Why is "i" variable getting incremented twice in my program?
I modified the question but why is the output different. shouldn't it be same?.?
Code :-
#include<stdio.h>
#define MAX(x,y) (x)>(y)?(x):(y)
void main(void)
{
int i = 10;
int j = 5;
int k = 0;
k == MAX(i++, ++j);
printf("%d %d %d",i,j,k);
}
Output :- 11 7 0
Shouldnt the output be 12 6 0
Use braces around your macro definitions:
#define MAX(x,y) ( (x)>(y)?(x):(y) )
The expanded expression (with the original macro definition)
k == (i++)>(++j)?(i++):(++j);
groups as
(k == i++ > ++j) ? i++ : ++j;
i++ > ++j evaluates to 1, which is unequal to k (k is 0), so the third operand of ?: (++j) is evaluated.

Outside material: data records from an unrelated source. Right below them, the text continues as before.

zinc beryllium sulfide Zn$_3$BeS$_4$ (R3m)
functional: ML-r²SCAN+rVV10
shear modulus: 40.2 GPa

titanium oxide Ti$_3$O (C2/m)
functional: ML-DFT (r2SCAN)
shear modulus: 91 GPa

titanium telluride Ti$_2$Te$_3$ (P2$_1$/m)
functional: ML-r²SCAN+rVV10
shear modulus: 30.5 GPa

rhodium platinum germanide RhPtGe$_4$ (C2/c)
functional: ML-DFT-PBEsol
shear modulus: 42.2 GPa

KNb12C8O8 (P63/mmc)
functional: ML-DFT (r2SCAN)
shear modulus: 44.1 GPa

Hf2Mn2Si2C (C2/m)
functional: ML-DFT (r2SCAN)
shear modulus: 105 GPa

silver gallium oxide AgGa$_5$O$_8$ (P$\bar{4}$)
functional: ML-r²SCAN+rVV10
shear modulus: 31.5 GPa

HfYSn$_4$ intermetallic (Amm2)
functional: ML-DFT (r2SCAN)
shear modulus: 46.0 GPa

# Machine-learning estimates for real and hypothetical materials (not first-principles results)

Crystal & Symmetry & Theory & Total (electronic + ionic) dielectric constant \\
\hline
FrGaNa2O4 & P2_1/m, no. 11 & ML-r2SCAN+U, with HSE06's ε∞ & 8.3 \\
C5H9NO6P2S & P-1, no. 2 & ML-r2SCAN and r2SCAN+rVV10 & 4.28 \\
Ca12O16TcZn3 & I-43m, no. 217 & ML-r2SCAN+rVV10, with HSE06's ε∞ & 13.8 \\
K9La10Pd4S10Se18Y3 & P2_12_12_1, no. 19 & ML-DFT-HSE06 & 15.4 \\
BaMnS5Y2 & I4/mcm, no. 140 & ML-DFT-r2SCAN & 21.3 \\
Y2BAs3O12 & P63/m & ML-r2SCANh & 7.4 \\
C3Cl11N6Sr2Y3 & P4_2/m, no. 84 & ML-r2SCANh & 8.0 \\
ordered CaGeAs1.5P0.5 & C2, no. 5 & ML-r2SCANh & 17.1 \\
ordered Mg0.25Cd0.75Si0.25Ge0.75As2 & I-42d, no. 122 & ML-DFT-r2SCAN & 15.2 \\
BaPb2BrF5 & P4/nmm & ML-DFT-r2SCAN & 24.5 \\
Rb3SiSO3F7 & P-1 & ML-DFT-r2SCAN & 5.18 \\
LiLuO8W2 & P2/c, no. 13 & ML-DFT-r2SCAN & 15.8 \\
CdZn4O5 & Pna21 & ML-DFT-r2SCAN & 10.2 \\
Sr3SiO5 & R3m & ML-DFT-r2SCAN & 12.5 \\
Au2Se4SiSr & I222, no. 23 & ML-r2SCAN and r2SCAN+rVV10 & 14.2 \\
Sr2TaGaAs2O11 & P3 & ML-DFT-r2SCAN & 13.3 \\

A fitted model's guesses for possibly hypothetical materials:

C15H13NO3 in P-1 by ML-r2SCAN+rVV10 => effective hole mass 8.9 m_e
Np3LiNa2S6 in C2/m by ML-r2SCAN => effective hole mass 1.57 m_e
Li4TiPo2Se2 in I-42m by ML-r2SCAN+rVV10 => effective hole mass 0.92 m_e
GaNaOS in Pmc2_1 by ML-r2SCAN => effective hole mass 1.62 m_e
Li2SrCaBi2 in P-3m1, carriers: holes by ML-HSE06 with spin-orbit coupling where it matters, averaged at 300 K, over all directions => avg. mh* at the HSE06 level 0.178 m_e
CaGeF6 in R-3 by ML-r2SCAN+rVV10 => effective hole mass 16.1 m_e
ordered Hf0.5Zr0.5SiSnO6 in C2/m by ML-r2SCAN => effective hole mass 2.47 m_e
Lu2CaO4 in I4/mmm by ML-r2SCAN => effective hole mass 1.46 m_e
CsAc2CuS4 in Cmcm by ML-r2SCAN+rVV10, without spin-orbit coupling, averaged at 300 K, over all directions => direction-averaged hole mass 2.32 m_e
Ca2Rb2Si3O9 in Pc by ML-r2SCAN => effective hole mass 15.5 m_e
TiCu3O4 in P2/m by ML-r2SCAN+U => effective hole mass 3.7 m_e
C10H16Hf4O5 in C2/c by ML-r2SCAN+rVV10 => effective hole mass 5.1 m_e
Sc2BaSe4 in Pnma by ML-r2SCAN => effective hole mass 0.63 m_e
ordered Ba0.5Ca0.5ZrO3 in I4mm by ML-r2SCAN => effective hole mass 2.08 m_e
SrAg2F4 in I4/mmm by ML-r2SCAN, without spin-orbit coupling, averaged at 300 K => direction-averaged hole mass 4.4 m_e
AlCdSbSe in R3m by ML-HSE06 with spin-orbit coupling where it matters, averaged at 300 K, over all directions => avg. mh* at the HSE06 level 0.36 m_e
Rb8Mg4Cd3PbBr24 in Imm2 by ML-r2SCAN+rVV10 => effective hole mass 1.83 m_e
Hg4Cs3PBr6ClF9 in C2 by ML-r2SCAN+rVV10 => effective hole mass 4.3 m_e
Ti4Ta2O13 in C2/c by ML-r2SCAN => effective hole mass 3.18 m_e
C14H12N4O4 in P-1 by ML-r2SCAN+rVV10, averaged at 300 K => direction-averaged hole mass 6.4 m_e
Cd3Sr3Rb4Fr8Te12 in P-6m2 by ML-r2SCAN+rVV10 => effective hole mass 1.58 m_e
Na6GeO5 in I4mm by ML-r2SCAN => effective hole mass 7.2 m_e
PtTm6Y2Ra4O18 in P3m1 by ML-r2SCAN => effective hole mass 5.2 m_e
CrPbCsCl6 in P312 by ML-r2SCAN+U+rVV10 => effective hole mass 14.1 m_e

Estimates, from a fitted model

Table. ML-estimated Debye temperature [K].
PdAl2, 360
Y0.14La0.86, 150
Ir2Sm3, 180
PrTe2Pd2C, 200
RhMnSb3, 230
Co4LaP12, 610
Ta3In, 210
ZrSiRh, 400
Co3Ge9O36C, 310
AlLaSb2, 250
HoSi3Pd, 370
Pb0.7Sn0.4S0.6Te0.3, 180
Fe71Ge29, 380
Mg13Se, 370
Ta4Sr6Si43, 450
Lu0.8Sc0.2MnSi, 360
P63mc LiCaTe, 270
Cu2GdGe3, 320
La0.94Er0.06, 150
RhLa3, 140
MoAg3O3F3, 170
P0.94Si0.06, 340
ZrNiTiTaNb, 270
P63/mmc Ta2V1.49Si2.51, 460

Ti2Pd5Cu (R-3) | ML-r2SCAN | estimated energy gap 0.00 eV
SrNiIn4 (Cmcm), In and Ni on each other's sites, charge: 0 | ML-r2SCAN | antisite pair formation energy (nearby sites) 1.46 eV
InGaAs (68.75% In)/Al₀.₆₈₇₅Ga₀.₃₁₂₅As₀.₉₃₇₅P₀.₀₆₂₅, strained to InP (001) | ML-HSE06 + SOC (remark: this method failed a lab check) | valence band offset Ev(In₀.₆₈₇₅Ga₀.₃₁₂₅As) − Ev(Al₀.₆₈₇₅Ga₀.₃₁₂₅As₀.₉₃₇₅P₀.₀₆₂₅) 0.26 eV
R3m GeTe(112̄0)/P6₃mc ZnO(112̄0) heterostructure | ML-r²SCAN+rVV10 with HSE06 band edges | valence band offset Ev(GeTe) − Ev(ZnO) 2.48 eV
P17H36C13O7 (Cc) | ML-r²SCAN+rVV10 | effective mass of electrons 11.6 mₑ
GaSb/InGaP (75% In), strained to InAs (001) | ML-HSE06 + SOC (remark: this method failed a lab check) | valence band offset Ev(GaSb) − Ev(In₀.₇₅Ga₀.₂₅P) 0.74 eV
InGaAs (6.25% In)/GaAsP (12.5% P), strained to GaAs (001) | ML-HSE06 + SOC (remark: this method failed a lab check) | conduction band offset Ec(GaAs₀.₈₇₅P₀.₁₂₅) − Ec(In₀.₀₆₂₅Ga₀.₉₃₇₅As) 0.15 eV
Mo3S4 on β-Ga2O3(100) | ML-r²SCAN with HSE06 band edges (remark: this method failed a lab check) | ΦBn 0.96 eV
amorphous Si54Ta46 oxide | ML-r2SCAN (remark: a learned potential made the glass) | estimated band gap Eg including band-tail states 4.02 eV
orthorhombic calcium orthogermanate (Ca₂GeO₄) (Cmcm), (001) slab | ML-r2SCAN | IP 5.55 eV
trigonal BaThPd₂P₂ (P3̄m1) | ML-r2SCAN | heat of formation -1.30 eV per atom
orthorhombic ordered K₀.₂₅Na₀.₇₅Br (Cmmm) | ML-r²SCAN+rVV10 | hole effective mass mh* 2.37 mₑ
Sr2Ga17IN3ClO22 (Pmn21) | ML-r²SCAN+rVV10 | effective mass of electrons 0.33 mₑ
monoclinic lead(II) arsenate (Pb₃(AsO₄)₂) (P2₁/c) | ML-r2SCAN | compression modulus 46.1 GPa
a-Sc₀.₅Zr₀.₅O₁.₅N₀.₁₇/GaSb stack | ML-r²SCAN with hybrid band edges (remark: a learned potential made the glass; this method failed a lab check) | electron injection barrier 1.76 eV
Hg4GeS6 (Cc), (20-3) surface, from the bulk band edges | ML-HSE06 | IP 6.37 eV
tetragonal Ba₉Mg₄O₁₆(O₂) (P4/m) | ML-r2SCAN | heat of formation -2.45 eV per atom
orthorhombic Y₃CTe (Cmcm), neutral vacancy on the Te sublattice, Te-rich | ML-r2SCAN | E_f 4.18 eV
hexagonal K₃ErSi₂O₇ (P6₃/mcm) | ML-r2SCAN | effective mass of electrons 0.55 mₑ
cubic Nb₆CrPd (Pm3̄) | ML-r2SCAN | G-modulus 76 GPa
amorphous Al₀.₇₄Mg₀.₂₆Ox | ML-r²SCAN with HSE06's shift (remark: a learned potential made the glass; this method failed a lab check) | estimated Tauc band gap 5.16 eV
monoclinic ordered Ta₀.₅Nb₀.₅O₂ (Cm), (101̄) slab | ML-r2SCAN | surface formation energy 1.15 J/m²
orthorhombic DyIr₂B₂ (Fddd), (001) slab | ML-r2SCAN | surface formation energy 2.06 J/m²
Ba2H2S2ICl (P63), (10-10) surface, from the bulk band edges | ML-r²SCAN+rVV10 | IP 5.91 eV
rhombohedral La₃Sc₄FeCo (R3), (101̄7) slab | ML-r2SCAN | work function 2.83 eV
InGaN2 (Pmc21), Ge on Ga's site | ML-r²SCAN with HSE06 band edges (remark: further charges may be stable) | (0/+) thermodynamic transition level above the valence band edge 1.57 eV
amorphous Si₀.₅₅Ca₀.₃₄Al₀.₁₁Ox | ML-r²SCAN with HSE06's shift (remark: a learned potential made the glass; this method failed a lab check) | estimated Tauc band gap 6.49 eV
Sr4SnSb2As6 (P-43m) | ML-r²SCAN+rVV10 | estimated energy gap 0.67 eV
orthorhombic yttrium borate (YBO₃) (Pnma) | an ML model of an optimally tuned hybrid with spin-orbit coupling | estimated energy gap 8.18 eV
monoclinic Zn₂Si₂SbP₃ (C2), calculated at 300 K | ML-r2SCAN | monoisotopic lattice thermal conductivity 19.8 W/m-K
triclinic Cr₄CuV₃O₁₂ (P1̄) | ML-r²SCAN+U (remark: without LO-TO splitting) | highest Γ-point phonon frequency 702 1/cm
Ni2Al2SiO7 (P21) | ML-r²SCAN+rVV10 | heat of formation -2.52 eV per atom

Q: What does ML-r2SCAN+rVV10 give for Fr2RuCl6 in Fm-3m, No. 225 (absolute temperature 300 K)?
A: The Wigner coherence term as a percentage of total κL is 9.3.

Task: estimate the ML-DFT (r2SCAN) result for Ba2CuGe2O7 in P-421m (at 300 K).
Answer: Wigner coherence term as a percentage of total κL 29.6

Task: estimate the ML-r2SCAN+rVV10 result for Cs2LiVS4 in Fddd, No. 70 (absolute temperature 300 K).
Answer: Wigner coherence term as a percentage of total κL 22.0

Task: estimate the ML-DFT (r2SCAN) result for Sr2MgGe2O7 in Pbcm (at 300 K).
Answer: Wigner coherence term as a percentage of total κL 24.1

A fitted model's guesses (not simulated directly).

Within ML-r2SCAN, LaRh2 on a Cd2SeTe(001) substrate is found to have an interface energy of -0.4 J/m².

# Neural-network predictions

According to ML-DFT (r2SCAN), amorphous Te77Si23 oxide (remark: a learned potential made the glass) has a DC dielectric constant of 17.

crystal  space group  system  functional  lattice thermal diffusivity [mm²/s]
orthorhombic Ni2ZrO4  Imma, #74  300 K  ML-r2SCAN+U  3.6
orthorhombic C8H18ClLiN2O4  Fdd2, #43  300 K  ML-r2SCAN  0.6
orthorhombic Ca5Ge2As6  Pbam, #55  300 K  ML-r2SCAN  1.3
orthorhombic TlCuHfS3  Cmcm, #63  300 K  ML-r2SCAN  0.9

{"formula": "LuSO3Cl", "sg": "Pnma", "xc": "ML-DFT-r2SCAN", "widest phonon gap [cm-1]": 226}
{"formula": "Ga2Pd5Si", "sg": "Pbam", "xc": "ML-DFT-r2SCAN", "density [g/cm³]": 10.0}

Values estimated by a neural network for known or invented materials (not calculations).

Crystal  Symmetry  Case  Theory  Ionization energy [eV]
BaCO3 (barium carbonate)  Pnma, no. 62  (1 0 0) facet, from the bulk band edges  ML-DFT-HSE06  6.79
Mg6Ni3Fe2O12  C2/m, no. 12  (2 2 1) facet, from the bulk band edges  ML-DFT-HSE06  5.57
BaCaTa2O7  Immm, no. 71  (1 0 3) facet, from the bulk band edges  ML-DFT-r2SCAN  6.26
ordered Mg0.6Hg0.4S  I-4m2, no. 119  (1 0 0) facet, from the bulk band edges  ML-r2SCAN+rVV10  6.05
TlO  I4/mcm  (301) surface, from the bulk band edges  ML-DFT-HSE06  5.33
AcMoO4  Cmcm  (100) surface, from the bulk band edges  ML-r2SCAN+U  4.71
AlIn2Ag4BSe8  P1  (100) surface, from the bulk band edges  ML-DFT-HSE06  6.06
BaZnF4 (barium zinc fluoride)  Cmc21, no. 36  (1 0 0) facet, from the bulk band edges  ML-DFT-HSE06  7.62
triclinic C8H7Cl2N3S in P-1 by ML-r2SCAN+rVV10 shifted to the HSE06 gap -> linear absorption coefficient (direct transitions, 589 nm) 0.0 per μm
orthorhombic Mg2Mn2CoF11 in I222 by ML-r2SCAN+U shifted to the HSE06 gap -> linear absorption coefficient (direct transitions, 589 nm) 0.0 per μm
trigonal Na2GaHgC2F12 in P3 by ML-r2SCAN shifted to the HSE06 gap -> linear absorption coefficient (direct transitions, 589 nm) 0.0 per μm
C14H20O5 in P21 by ML-r2SCAN+rVV10 shifted to the HSE06 gap -> linear absorption coefficient (direct transitions, 589 nm) 0.0 per μm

tetragonal Hf₃TiSi₄O₁₆ (P-4m2, #115) was studied in ML-r2SCAN (remark: without LO-TO splitting), where its top zone-centre optical mode equals 1005 cm^-1.
Within ML-HSE06, triclinic Zn₂FeCuPt₅Au (P1, #1) is found to have an estimated band gap Eg of 0.0 eV.
Ir3Cr on amorphous ZrO2 was studied in ML-r2SCAN (remark: a learned potential made the glass), where its unrelaxed Wad equals 2.4 J/m^2.
orthorhombic Na₂Au₃Co₅ (Cmc2₁, #36) was studied in ML-r2SCAN, where its bulk modulus equals 79 GPa.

Approximate values from a learned model for possibly hypothetical materials (not first-principles results)

[ML-DD-RSH-CAM] SrAl4O7 [C2/c, #15], Li_Sr (remark: further charges may be stable): (-/0) acceptor level above the valence band = 2.43 eV
[ML-hybrid DFT (HSE06)] CdAs2O6 [P-31m, #162], V_As (remark: further charges may be stable): (-/0) acceptor level above the valence band = 2.41 eV
[ML-r2SCAN+rVV10 with HSE06 band edges] CdZn4Te4Se [Imm2, #44], Ni_Cd (remark: further charges may be stable): (-/0) acceptor level above the valence band = 1.19 eV
[ML-r2SCAN with HSE06 band edges] Na7TaO6 [R3, #146], O_i (remark: further charges may be stable): (-/0) acceptor level above the valence band = 2.43 eV
[ML-r2SCAN with HSE06 band edges] Ga2AlAsSe3 [Pm, #6], Ga_As (remark: further charges may be stable): (-/0) acceptor level above the valence band = 0.77 eV
[ML-hybrid DFT (HSE06)] Sr2SnO4 [I4/mmm, #139], Mn_Sn (remark: further charges may be stable): (-/0) acceptor level above the valence band = 2.48 eV
[ML-r2SCAN+rVV10 with HSE06 band edges] CsTlSnSe2 [C2/m], Tl vacancy (remark: further charges may be stable): (-/0) acceptor level above the valence band = 0.14 eV
[ML-hybrid DFT (HSE06)] C4H6N4O3S2 [P-1, #2], H_S (remark: further charges may be stable): (-/0) acceptor level above the valence band = 1.95 eV
[ML-hybrid DFT (HSE06)] Fe2TeO6 [P321], Se on Te's site (remark: further charges may be stable): (-/0) acceptor level above the valence band = 2.37 eV
[ML-r2SCAN with HSE06 band edges] Gd3Sb5O12 [I-43m, #217], Sb_i (remark: further charges may be stable): (-/0) acceptor level above the valence band = 2.62 eV
[ML-r2SCAN with HSE06 band edges] RhMgPO5 [P2_1/c, #14], H_i (remark: further charges may be stable): (-/0) acceptor level above the valence band = 3.06 eV
[ML-DD-RSH-CAM] RhHg2GaS4 [I-4, #82], Rh_Hg (remark: further charges may be stable): (-/0) acceptor level above the valence band = 1.33 eV
[ML-r2SCAN with HSE06 band edges] GdIr3O6 [C2/m], interstitial H (remark: further charges may be stable): (-/0) acceptor level above the valence band = 1.92 eV
[ML-r2SCAN with HSE06 band edges] RbCu2VTe4 [Ama2, #40], v_Rb (remark: further charges may be stable): (-/0) acceptor level above the valence band = 0.06 eV
[ML-DD-RSH-CAM] sulvanite-type Cu3TaTe4, Ta_Cu (remark: further charges may be stable): (-/0) acceptor level above the valence band = 1.57 eV
[ML-r2SCAN with HSE06 band edges] Y2TeSe2 [Immm], Se vacancy (remark: further charges may be stable): (-/0) acceptor level above the valence band = 2.22 eV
formula, symmetry, case, theory, remark, result
Pnma Cr3C(001) on P-3m1 Ge2As2Te5(0001), -, -, ML-r²SCAN+rVV10 with HSE06 band edges, this method failed a lab check, n-type SBH 0.04 eV
copper nickel ruthenium phosphide (CuNiRuP2), "I-4m2, #119", (102) face, ML-r²SCAN, -, γ_surf 0.90 J/m2
"melt-quenched amorphous S-As-Ga-Ge (29 at.% As, 18 at.% Ga and 13 at.% Ge, balance S)", -, -, ML-r²SCAN+D3, a learned potential made the glass, estimated Eg (without band tails) 1.70 eV
F-terminated diamond(001)/IrO2 interface, -, -, ML-r²SCAN, -, specific interface energy γi -3.47 J/m2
ML-r²SCAN gives CsEuTaS4 (P21/m) an electronic permittivity by r2SCAN of 4.76.
ML-r²SCAN+rVV10 gives the Sn(101)/ML BiOBr junction a unrelaxed work of separation of 0.26 J/m².
ML-r²SCAN gives PaH (Cmme) a shear modulus of 42.1 GPa.
ML-r²SCAN predicts that S3Se3 (R3) has an electronic permittivity by r2SCAN of 6.07.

{"compound": "Cs5Ti4O6F9", "space_group": "P63/mmc, #194", "method": "ML-HSE06", "formation enthalpy [eV atom⁻¹]": -3.2}
{"compound": "La3Mg3Nb6Al2O25", "space_group": "R3m, #160", "method": "ML-r2SCAN", "formation enthalpy [eV atom⁻¹]": -3.2}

Approximate values from a learned model for possibly hypothetical materials (not calculations)

Formula  Space group  System  Theory  Remark  Result
BaCr<sub>2</sub>O<sub>14</sub>P<sub>4</sub>  P-1  -  ML-DFT-HSE06  -  predicted VBM–CBM gap 4.97 eV
amorphous Si<sub>0.89</sub>Sr<sub>0.06</sub>Sc<sub>0.05</sub>O<sub>1.539</sub>N<sub>0.251</sub>  -  -  ML-DFT-r2SCAN  a learned potential made the glass  formation energy -2.66 eV/atom
amorphous W64Sc14P22  -  -  ML-DFT-r2SCAN  a learned potential made the glass  formation energy -0.06 eV/atom
interface of Ga<sub>0.375</sub>In<sub>0.625</sub>As with Ga<sub>0.9375</sub>In<sub>0.0625</sub>As, (001) orientation, at the in-plane lattice constant of InP  -  -  ML-HSE06 with spin–orbit coupling  this method failed a lab check  valence-band offset (In<sub>0.625</sub>Ga<sub>0.375</sub>As minus In<sub>0.0625</sub>Ga<sub>0.9375</sub>As) -0.12 eV
LaNaOTe  P4/nmm  vacancy on the tellurium sublattice  ML-DFT-HSE06  further charges may be stable  (0/-) defect level above the top of the valence band 3.00 eV
trigonal BeF<sub>2</sub> (10-11)/hexagonal MoTe<sub>2</sub> (0001) heterointerface  -  -  ML-r²SCAN+rVV10 with HSE06 band edges  -  valence-band offset (BeF<sub>2</sub> minus MoTe<sub>2</sub>) -7.00 eV
Cr<sub>3</sub>N<sub>12</sub>O<sub>23</sub>RuSe<sub>3</sub>  P2<sub>1</sub>  -  ML-r²SCAN, without spin-orbit coupling, over all directions  -  electron effective mass 14.3 m_0
monolayer PdS2 on Bi(01-12)  -  -  ML-r²SCAN+rVV10 with HSE06 band edges  this method failed a lab check  electron Schottky barrier 0.46 eV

# Learned estimates of DFT results for known or invented materials (not simulated directly)

With ML-r2SCAN meta-GGA, we obtain for Bi<sub>7</sub>P<sub>9</sub>O<sub>24</sub> (P1) a bulk modulus K of 32.5 GPa.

Estimates, from a fitted model

For each compound: ML-estimated bulk modulus [GPa]; ML-estimated Debye temperature [K]
NiIr₀.₈Mn₀.₂O₄: 170 440
O₀.₉Se₀.₁: 8.3 200
Bi3Mn4Na17O23: 74 420
Rh₂Zr: 205 330
RbBaF₃: 38.0 240
H₄Si: 3.52 220
PbPd₁.₉₉Cu₀.₀₁O₄: 158 290
IrSmGe: 135 280
SiCd₂: 63 270
RuTmSi₃: 137 380
SbFeAsO₀.₈₉Cl₀.₁₁: 56 260
Ti₂Yb₂S₇: 75 300
SnFeYb: 69 230
Al0.4Ga0.6PO4: 35.2 440
Sn₃Co₂: 114 310
Au₂O: 79 99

So, i is incremented once, j twice, and k wasn’t changed since its initialization, hence your output.
The problem is that the macro expands into this:
k == i++ > ++j ? i++ : ++j;
Operator precedence dictates that > has higher prio than == which has higher prio than ?: So the above is equivalent to this:
(k == (i++ > ++j)) ? i++ : ++j;
i++ and ++j are executed first. Since i++ > j++ gets evaluated to true (1), we get this:
(k == 1) ? i++ : ++j;
Then since k is 0, k == 1 is evaluated to false (0). We get:
0 ? i++ : ++j;
And therefore ++j is executed once more.
(As a side note, this expression is well-defined, because the conditional operator has a sequence point between the condition and the evauluation of the 2nd or 3rd operand.)
k == MAX(i++, ++j);
is replaced as
k == (i++)>(++j)?(i++):(++j);
Here i=10,j=5. so
k == (10++)>(6)?(11++):(++6);
so it that expression while checking condition i is incremented once after checking the condition due to post increment and j also incremented once. But 10 > 6 condition is true.
(k == 1 )?(i++):(++j); // here i=11 and j=6
(k == 1 )? (11++):(++6);
so here k==1 condition fails. it will not evaluate i++ in that expression, it will evaluate ++j and return it. here i is remains 11 and j become 7.
So you will get 11 7 0 as output.